WHAT THE TASK REQUIRES:
Among the entries below, one line contains "C33 80.4 GPa |" and another contains "C66 97.7 GPa |". Transcribe those two lines and every line between them, exactly.

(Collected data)
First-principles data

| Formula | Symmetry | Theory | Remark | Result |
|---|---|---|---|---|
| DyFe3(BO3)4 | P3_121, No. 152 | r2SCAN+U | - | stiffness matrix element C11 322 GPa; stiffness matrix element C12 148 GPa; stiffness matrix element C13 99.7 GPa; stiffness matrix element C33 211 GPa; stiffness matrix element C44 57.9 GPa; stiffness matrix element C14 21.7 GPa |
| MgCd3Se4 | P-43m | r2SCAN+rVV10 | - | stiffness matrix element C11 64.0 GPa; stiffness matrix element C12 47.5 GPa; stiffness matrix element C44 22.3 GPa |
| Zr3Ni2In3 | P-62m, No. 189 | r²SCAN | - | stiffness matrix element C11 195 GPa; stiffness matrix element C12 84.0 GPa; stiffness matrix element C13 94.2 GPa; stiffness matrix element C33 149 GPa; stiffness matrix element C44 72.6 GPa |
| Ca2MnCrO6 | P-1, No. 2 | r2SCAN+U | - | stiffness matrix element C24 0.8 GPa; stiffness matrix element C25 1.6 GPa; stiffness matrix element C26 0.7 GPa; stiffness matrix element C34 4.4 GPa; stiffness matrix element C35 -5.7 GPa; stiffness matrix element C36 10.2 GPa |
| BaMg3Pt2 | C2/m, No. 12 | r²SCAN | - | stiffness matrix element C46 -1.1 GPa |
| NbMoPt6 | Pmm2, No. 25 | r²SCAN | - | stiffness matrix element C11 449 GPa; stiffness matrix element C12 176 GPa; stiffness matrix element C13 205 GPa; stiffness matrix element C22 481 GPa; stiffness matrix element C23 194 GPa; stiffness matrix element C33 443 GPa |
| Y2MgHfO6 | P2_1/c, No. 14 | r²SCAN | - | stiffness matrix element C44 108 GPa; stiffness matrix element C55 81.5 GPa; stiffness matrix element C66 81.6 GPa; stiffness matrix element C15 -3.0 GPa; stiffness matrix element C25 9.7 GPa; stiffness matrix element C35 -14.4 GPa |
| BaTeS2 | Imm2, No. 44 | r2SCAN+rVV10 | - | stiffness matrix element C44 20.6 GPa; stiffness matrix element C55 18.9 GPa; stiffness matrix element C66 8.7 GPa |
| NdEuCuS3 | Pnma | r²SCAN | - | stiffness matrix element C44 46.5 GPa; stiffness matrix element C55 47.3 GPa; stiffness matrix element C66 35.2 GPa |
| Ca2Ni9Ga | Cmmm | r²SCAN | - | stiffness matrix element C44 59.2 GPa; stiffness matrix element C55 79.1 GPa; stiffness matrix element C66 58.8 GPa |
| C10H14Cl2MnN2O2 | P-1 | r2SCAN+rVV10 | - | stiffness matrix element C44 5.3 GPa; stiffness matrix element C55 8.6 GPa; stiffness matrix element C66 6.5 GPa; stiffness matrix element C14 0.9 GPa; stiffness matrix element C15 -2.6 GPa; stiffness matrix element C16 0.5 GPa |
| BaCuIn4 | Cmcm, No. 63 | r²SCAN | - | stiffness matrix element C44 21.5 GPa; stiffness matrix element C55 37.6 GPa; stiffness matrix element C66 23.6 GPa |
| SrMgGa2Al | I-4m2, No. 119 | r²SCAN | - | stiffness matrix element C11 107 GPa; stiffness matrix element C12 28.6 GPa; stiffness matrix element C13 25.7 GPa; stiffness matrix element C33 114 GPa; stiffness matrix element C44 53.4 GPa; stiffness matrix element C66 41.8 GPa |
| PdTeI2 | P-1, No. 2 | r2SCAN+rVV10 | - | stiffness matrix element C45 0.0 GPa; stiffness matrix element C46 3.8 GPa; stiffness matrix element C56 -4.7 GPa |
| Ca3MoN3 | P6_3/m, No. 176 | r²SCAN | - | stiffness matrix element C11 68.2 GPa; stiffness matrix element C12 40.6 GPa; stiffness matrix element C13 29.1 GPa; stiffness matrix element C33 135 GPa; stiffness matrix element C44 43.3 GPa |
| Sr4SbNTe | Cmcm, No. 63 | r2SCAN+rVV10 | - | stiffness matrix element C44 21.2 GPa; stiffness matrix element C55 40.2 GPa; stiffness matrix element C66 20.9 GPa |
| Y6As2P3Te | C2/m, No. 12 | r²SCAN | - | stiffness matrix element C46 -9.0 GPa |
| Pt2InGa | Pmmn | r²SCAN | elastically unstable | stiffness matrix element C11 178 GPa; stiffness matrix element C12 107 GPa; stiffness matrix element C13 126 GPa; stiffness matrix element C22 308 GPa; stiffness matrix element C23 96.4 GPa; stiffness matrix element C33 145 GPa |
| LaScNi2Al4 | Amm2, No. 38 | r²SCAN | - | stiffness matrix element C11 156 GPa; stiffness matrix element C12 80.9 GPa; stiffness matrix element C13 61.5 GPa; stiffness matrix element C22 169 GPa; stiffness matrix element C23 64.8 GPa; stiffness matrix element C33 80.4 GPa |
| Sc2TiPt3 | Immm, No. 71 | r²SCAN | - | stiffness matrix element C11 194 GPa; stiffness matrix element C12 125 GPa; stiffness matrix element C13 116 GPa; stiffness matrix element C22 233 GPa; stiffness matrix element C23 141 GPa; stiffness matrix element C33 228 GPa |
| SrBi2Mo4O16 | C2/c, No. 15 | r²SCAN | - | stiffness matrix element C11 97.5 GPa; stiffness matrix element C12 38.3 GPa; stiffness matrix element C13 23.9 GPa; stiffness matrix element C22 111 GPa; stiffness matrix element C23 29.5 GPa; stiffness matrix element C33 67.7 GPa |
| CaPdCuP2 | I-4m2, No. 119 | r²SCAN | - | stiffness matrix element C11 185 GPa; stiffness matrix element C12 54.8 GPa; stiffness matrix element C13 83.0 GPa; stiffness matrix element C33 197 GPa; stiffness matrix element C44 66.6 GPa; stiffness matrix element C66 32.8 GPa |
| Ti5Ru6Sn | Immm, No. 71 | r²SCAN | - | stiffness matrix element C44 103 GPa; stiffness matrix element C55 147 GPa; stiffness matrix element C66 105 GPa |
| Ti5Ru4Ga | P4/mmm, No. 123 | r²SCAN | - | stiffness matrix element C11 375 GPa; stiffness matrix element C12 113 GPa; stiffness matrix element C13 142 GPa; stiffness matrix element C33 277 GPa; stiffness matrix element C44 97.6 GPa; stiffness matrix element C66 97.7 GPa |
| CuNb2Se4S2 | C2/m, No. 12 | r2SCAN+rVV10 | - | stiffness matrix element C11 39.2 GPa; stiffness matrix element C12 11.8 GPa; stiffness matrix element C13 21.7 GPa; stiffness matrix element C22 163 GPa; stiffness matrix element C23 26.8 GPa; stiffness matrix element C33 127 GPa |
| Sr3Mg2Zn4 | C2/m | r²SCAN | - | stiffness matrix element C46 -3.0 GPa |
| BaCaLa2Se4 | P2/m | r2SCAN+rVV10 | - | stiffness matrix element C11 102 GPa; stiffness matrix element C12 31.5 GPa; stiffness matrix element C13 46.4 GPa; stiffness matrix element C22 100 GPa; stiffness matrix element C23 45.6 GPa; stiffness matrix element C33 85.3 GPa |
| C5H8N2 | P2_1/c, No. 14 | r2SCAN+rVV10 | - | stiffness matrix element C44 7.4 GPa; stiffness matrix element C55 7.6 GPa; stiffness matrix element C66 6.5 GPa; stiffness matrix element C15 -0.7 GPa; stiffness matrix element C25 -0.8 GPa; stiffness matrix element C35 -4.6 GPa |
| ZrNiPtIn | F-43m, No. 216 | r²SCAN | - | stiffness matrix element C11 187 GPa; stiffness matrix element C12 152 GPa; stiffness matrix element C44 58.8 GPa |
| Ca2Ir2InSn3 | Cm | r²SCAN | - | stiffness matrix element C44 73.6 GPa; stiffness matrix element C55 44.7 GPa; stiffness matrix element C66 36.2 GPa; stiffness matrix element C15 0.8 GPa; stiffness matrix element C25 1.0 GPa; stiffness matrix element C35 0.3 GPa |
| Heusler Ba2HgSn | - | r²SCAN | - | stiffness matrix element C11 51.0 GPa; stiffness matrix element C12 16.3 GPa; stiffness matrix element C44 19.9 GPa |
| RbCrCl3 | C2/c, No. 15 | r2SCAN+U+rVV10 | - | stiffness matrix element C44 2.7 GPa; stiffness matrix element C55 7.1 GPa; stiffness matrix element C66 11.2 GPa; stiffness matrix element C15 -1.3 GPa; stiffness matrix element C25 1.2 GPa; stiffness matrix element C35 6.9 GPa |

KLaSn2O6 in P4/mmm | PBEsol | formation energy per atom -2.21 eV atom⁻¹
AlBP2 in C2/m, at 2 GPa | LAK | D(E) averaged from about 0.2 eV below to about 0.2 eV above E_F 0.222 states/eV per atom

SOLUTION TO THE PROBLEM:
| LaScNi2Al4 | Amm2, No. 38 | r²SCAN | - | stiffness matrix element C11 156 GPa; stiffness matrix element C12 80.9 GPa; stiffness matrix element C13 61.5 GPa; stiffness matrix element C22 169 GPa; stiffness matrix element C23 64.8 GPa; stiffness matrix element C33 80.4 GPa |
| Sc2TiPt3 | Immm, No. 71 | r²SCAN | - | stiffness matrix element C11 194 GPa; stiffness matrix element C12 125 GPa; stiffness matrix element C13 116 GPa; stiffness matrix element C22 233 GPa; stiffness matrix element C23 141 GPa; stiffness matrix element C33 228 GPa |
| SrBi2Mo4O16 | C2/c, No. 15 | r²SCAN | - | stiffness matrix element C11 97.5 GPa; stiffness matrix element C12 38.3 GPa; stiffness matrix element C13 23.9 GPa; stiffness matrix element C22 111 GPa; stiffness matrix element C23 29.5 GPa; stiffness matrix element C33 67.7 GPa |
| CaPdCuP2 | I-4m2, No. 119 | r²SCAN | - | stiffness matrix element C11 185 GPa; stiffness matrix element C12 54.8 GPa; stiffness matrix element C13 83.0 GPa; stiffness matrix element C33 197 GPa; stiffness matrix element C44 66.6 GPa; stiffness matrix element C66 32.8 GPa |
| Ti5Ru6Sn | Immm, No. 71 | r²SCAN | - | stiffness matrix element C44 103 GPa; stiffness matrix element C55 147 GPa; stiffness matrix element C66 105 GPa |
| Ti5Ru4Ga | P4/mmm, No. 123 | r²SCAN | - | stiffness matrix element C11 375 GPa; stiffness matrix element C12 113 GPa; stiffness matrix element C13 142 GPa; stiffness matrix element C33 277 GPa; stiffness matrix element C44 97.6 GPa; stiffness matrix element C66 97.7 GPa |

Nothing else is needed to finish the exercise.